I need some help with this problem. I need to solve the differential equation $$xy''+3y'+x^3y=0$$ using power series. I used Frobenius method to expand about $x=0$ since it is an singular regular point. So I assumed a solution $y(x)=\sum_{j=0}^\infty a_jx^{s+j}$. After replacing it on the origina equation I ended up with: $$\sum_{j=0}^\infty a_j(s+j)(s+j-1)x^{s+j-1}+3\sum_{j=0}^\infty a_j(s+j)x^{s+j-1}+\sum_{j=0}^\infty a_jx^{s+j+3}=0$$ In order to equal the exponents of $x$, I expanded the first four terms in the first two series and ended up with the inditial equation: $$s^2+2s=0\Rightarrow s=0 \qquad s=-2$$ Now, because of the fact that the two roots differ by an integer, that means that the higher root will yield a solution while the smaller may or may not. Thus, for $s=0$ I found that the solution is $$y_1(x)=a_0\sum_{j=0}^\infty\frac{(-1)^j}{2^{2j}(2j+1)!}x^{4j}$$ I'm struggling to find the second solution. I tried to use two methods. The first one by using: $$y_2(x)=y_1(x)\int^x\frac{\exp\left[-\int^{x_2}P(x_1)dx_1\right]}{\left[y_1(x_2)\right]^2}dx_2$$ where $P(x)=\frac{3}{x}$, but I dont know what to do with the term $[y_1(x)]^2$.

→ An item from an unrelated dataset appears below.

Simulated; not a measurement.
{"formula": "Mg3CdTe4", "space_group": "P-43m", "property": "surface energy and band edges", "of": {"face": "(1 1 0)", "terminations": ["Mg2Te2, with MgCdTe2 at 2.28 Å beneath it as cut", "MgCdTe2, with Mg2Te2 at 2.28 Å beneath it as cut"]}, "method": {"name": "r²SCAN+rVV10 on a slab, with HSE06 for the band edges that are marked so", "program": "dft", "known_error": "In our tests on ten faces, ionisation energies were on average 0.4 eV off in HSE06 and 0.8 in r²SCAN, and up to 1.1 and 1.7 too low (MgO), and seven faces' affinities 0.3 and 0.4 eV off on average, and up to 0.9 and 1.2; the surface energy is untested."}, "notes": ["The cut breaks 5.1 Mg–Te (2.79 Å) and 1.7 Cd–Te (2.83 Å) bonds per nm², for the two new faces together.", "The slab's two sides differ, so its energy and stress are their means, and any pair of numbers is in the order of the terminations.", "The slab is bare and stoichiometric. A learned potential (PET-OMat) chose its cut and starting positions, from which r²SCAN+rVV10 relaxed it, with its middle held. A reconstruction may have been missed.", "The remaining notes are on the crystal's structure and ground state.", "The gap in r²SCAN+rVV10 is typically 20 to 30% too narrow, by our tests.", "With spin–orbit coupling a gap in r²SCAN+rVV10 is usually too narrow, so it needn't be nearer the real one than the gap without."], "structure": {"cell": {"a": 6.458}, "sites": [["Mg", "3c", 0, 0.5, 0.5], ["Cd", "1a", 0, 0, 0], ["Te", "4e", 0.253, 0.253, 0.253]], "relaxed_in": "r²SCAN+rVV10", "starting_structure": "an ordered model of a disordered alloy, made by putting other elements into a structure from the Materials Project or the Crystallography Open Database and relaxing it with the learned potential PET-OMat", "slab": {"atoms": 40, "thickness_A": 22.8, "surface_cell": {"a": 6.46, "b": 9.13, "gamma": 90.0}}}, "values": {"mean_surface_energy_J_per_m2": 0.45, "ionisation_energy_eV": [5.96, 6.07], "electron_affinity_eV": [3.55, 3.66], "ionisation_energy_hse06_eV": [6.19, 6.29], "electron_affinity_hse06_eV": [3.43, 3.54], "mean_tensile_surface_stress_averaged_over_directions_N_per_m": 0.2, "outer_atoms_move_out_from_slab_middle_A": [{"Te": 0.21, "Mg": -0.52}, {"Mg": -0.53, "Cd": -0.58, "Te": 0.2}]}, "ground_state": {"method": "r²SCAN+rVV10", "program": "dft", "energy_above_hull_meV_per_atom": 2, "magnetic_order": "none"}, "notes_on_the_results": {"notes": ["The values leave out spin–orbit coupling, which takes the crystal's gap from 2.41 to 2.15 eV, and can move both band edges."]}, "run_times": {"this_property": ["The learned potential PET-OMat, first guess at the structure, which DFT may not use (8 atoms): 7 s on 4 vCPUs (Intel Xeon).", "The learned potential PET-OMat, screening and relaxations of candidate slabs, 3 runs (at most 128 atoms): from 74 s (1 face) to 3.6 min (9 faces) on 16 vCPUs (AMD EPYC), summing to 6.5 min.", "r²SCAN+rVV10 single point, 10 runs (cell with vacuum): from 12 s (32 atoms, 2 k-points) to 62 s (48 atoms, 8 k-points) on 16 vCPUs (AMD EPYC), summing to 5.1 min.", "r²SCAN+rVV10 single point, 8 runs: from 10 s (8 atoms, 72 k-points) to 27 s (24 atoms, 4 k-points, cell with vacuum) on 4 vCPUs, summing to 2.0 min.", "r²SCAN+rVV10 relaxation in a fixed cell, 8 runs (cell with vacuum): from 12 s (16 atoms, 9 k-points, 4 steps) to 91 s (48 atoms, 6 k-points, 6 steps) on 16 vCPUs (AMD EPYC), summing to 4.9 min.", "r²SCAN+rVV10 single point with band energies, 4 runs (cell with vacuum): from 19 s (24 atoms, 16 k-points, bands at 11 k-points) to 2.2 min (48 atoms, 8 k-points, bands at 17 k-points) on 16 vCPUs (AMD EPYC), summing to 4.1 min.", "r²SCAN+rVV10 single point with band energies (8 atoms, 32 k-points, bands at 1 k-point): 7 s on 4 vCPUs (AMD EPYC).", "HSE06 single point (8 atoms, 32 k-points): 7 s on 16 vCPUs (AMD EPYC).", "HSE06 single point, 4 runs (cell with vacuum): from 89 s (16 atoms, 4 k-points) to 6.4 min (24 atoms, 4 k-points) on 16 vCPUs (AMD EPYC), summing to 15 min.", "Together these used 9.6 vCPU-hours.", "These runs were for 4 cuts of its faces together."]}}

The second method I tried was to use the series form of the second solution that my book (Mathematical Methods for physicists, Arfken) gives by writing $P(x)=\sum_{i=-1}^\infty p_ix^i$ and $Q(x)=\sum_{j=-2}^\infty q_jx^j$, replacing that in the integral form of the first method gives $$y_2(x)=y_1(x)\ln|x|+\sum_{j=-n}^\infty d_jx^{j+\alpha}$$ where $n$ is the difference between the two roots of the inditial equation and $\alpha$ is the higher root.
When I tried this method, I replaced $y_2(x)$ in the original ODE usiing $n=2$ and $\alpha=0$. After taking the derivatives and with the fact that $y_1(x)$ is a solution, I ended up with this: $$2\left(\frac{y_1(x)}{x}+y_1'(x)\right)+\sum_{j=-2}^\infty [j(j-1)+3j]d_j x^{j-1}+\sum_{j=-2}^\infty d_j x^{j+3}=0$$ The problem here is the term $2\left(\frac{y_1(x)}{x}+y_1'(x)\right)$, I don't know what to do with it. In my book, they write it as a new power series, but I don't know how to determine the coefficients of such power series.
I apologize for the long post, but I wanted to show a bit of the process I did, Hope you can help me. If it is necessary, I can upload an image of the whole process I did.
In your first approach, $y_2(x)=y_1(x)\int^x\frac1{s^3y_1(s)^2}ds$, you need to take into account that $y_1(x)$ is a series in $x^4$, so that the same is the case for $y_1(x)^{-2}=1+b_4x^4+b_8x^8+...$ Inserting that gives $$ \int^x\frac1{s^3y_1(s)^2}ds=\int^x(s^{-3}+b_4s+b_8s^5+...)ds=-\frac12s^{-2}+\frac12b_4s^2+\frac16b_8s^6+... $$ so that for this equation you do not get logarithmic terms, both basis solutions are Frobenius power series. This means that you can go back to the start and compute the second basis solution the same way as the first one via the coefficient recursion.